Return, word for word, the lines of the listing below from the one with "strain applied along" through the one with "biaxial (11-20) strain", and no other lines.
#### The input ####
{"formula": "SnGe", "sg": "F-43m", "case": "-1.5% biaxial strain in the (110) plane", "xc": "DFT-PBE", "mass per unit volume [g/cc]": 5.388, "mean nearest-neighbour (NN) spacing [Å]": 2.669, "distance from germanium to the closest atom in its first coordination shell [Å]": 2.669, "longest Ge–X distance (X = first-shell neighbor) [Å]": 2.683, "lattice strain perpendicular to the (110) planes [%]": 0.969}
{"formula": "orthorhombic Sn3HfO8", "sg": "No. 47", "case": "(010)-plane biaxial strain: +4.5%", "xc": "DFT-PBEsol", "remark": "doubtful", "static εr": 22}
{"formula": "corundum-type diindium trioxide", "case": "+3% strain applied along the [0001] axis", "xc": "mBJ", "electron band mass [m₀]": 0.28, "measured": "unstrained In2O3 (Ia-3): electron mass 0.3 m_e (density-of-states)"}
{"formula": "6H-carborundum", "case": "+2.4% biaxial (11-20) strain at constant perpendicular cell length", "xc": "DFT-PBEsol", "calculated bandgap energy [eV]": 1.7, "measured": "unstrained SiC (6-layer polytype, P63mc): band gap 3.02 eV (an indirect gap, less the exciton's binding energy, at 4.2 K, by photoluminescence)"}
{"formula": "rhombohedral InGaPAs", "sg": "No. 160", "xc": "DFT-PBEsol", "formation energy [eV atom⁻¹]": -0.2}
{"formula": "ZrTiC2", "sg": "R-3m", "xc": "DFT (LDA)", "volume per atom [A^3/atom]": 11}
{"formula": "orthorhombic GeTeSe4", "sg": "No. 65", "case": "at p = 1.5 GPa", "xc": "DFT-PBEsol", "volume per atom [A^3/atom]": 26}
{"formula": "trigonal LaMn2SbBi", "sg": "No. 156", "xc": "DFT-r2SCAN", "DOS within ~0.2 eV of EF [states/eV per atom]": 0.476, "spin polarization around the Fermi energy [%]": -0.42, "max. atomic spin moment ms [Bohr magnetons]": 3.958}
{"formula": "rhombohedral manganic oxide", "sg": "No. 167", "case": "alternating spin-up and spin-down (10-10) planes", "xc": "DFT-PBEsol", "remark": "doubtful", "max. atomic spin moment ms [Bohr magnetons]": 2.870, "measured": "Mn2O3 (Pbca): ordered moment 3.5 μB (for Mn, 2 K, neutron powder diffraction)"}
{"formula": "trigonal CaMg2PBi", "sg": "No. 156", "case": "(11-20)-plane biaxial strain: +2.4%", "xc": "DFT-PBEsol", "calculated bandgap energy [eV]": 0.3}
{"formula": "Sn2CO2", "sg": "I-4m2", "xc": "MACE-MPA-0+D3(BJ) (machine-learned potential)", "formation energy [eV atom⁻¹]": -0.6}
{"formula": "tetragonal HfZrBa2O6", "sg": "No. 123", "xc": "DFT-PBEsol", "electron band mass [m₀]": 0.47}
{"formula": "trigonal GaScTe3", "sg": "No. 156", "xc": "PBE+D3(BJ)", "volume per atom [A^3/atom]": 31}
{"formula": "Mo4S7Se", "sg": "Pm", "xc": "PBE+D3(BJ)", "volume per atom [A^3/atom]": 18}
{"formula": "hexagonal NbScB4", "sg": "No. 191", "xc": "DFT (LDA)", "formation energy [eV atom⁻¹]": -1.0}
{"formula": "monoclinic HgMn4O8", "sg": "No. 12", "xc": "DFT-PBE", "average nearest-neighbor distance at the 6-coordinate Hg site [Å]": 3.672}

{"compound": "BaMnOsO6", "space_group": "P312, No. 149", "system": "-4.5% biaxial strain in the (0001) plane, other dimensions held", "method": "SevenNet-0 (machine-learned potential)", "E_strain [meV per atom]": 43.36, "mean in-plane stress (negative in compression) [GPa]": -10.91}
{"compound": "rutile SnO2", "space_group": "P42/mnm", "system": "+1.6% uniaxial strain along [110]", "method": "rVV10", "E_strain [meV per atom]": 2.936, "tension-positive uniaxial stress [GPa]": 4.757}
####
Exercise output.
{"formula": "corundum-type diindium trioxide", "case": "+3% strain applied along the [0001] axis", "xc": "mBJ", "electron band mass [m₀]": 0.28, "measured": "unstrained In2O3 (Ia-3): electron mass 0.3 m_e (density-of-states)"}
{"formula": "6H-carborundum", "case": "+2.4% biaxial (11-20) strain at constant perpendicular cell length", "xc": "DFT-PBEsol", "calculated bandgap energy [eV]": 1.7, "measured": "unstrained SiC (6-layer polytype, P63mc): band gap 3.02 eV (an indirect gap, less the exciton's binding energy, at 4.2 K, by photoluminescence)"}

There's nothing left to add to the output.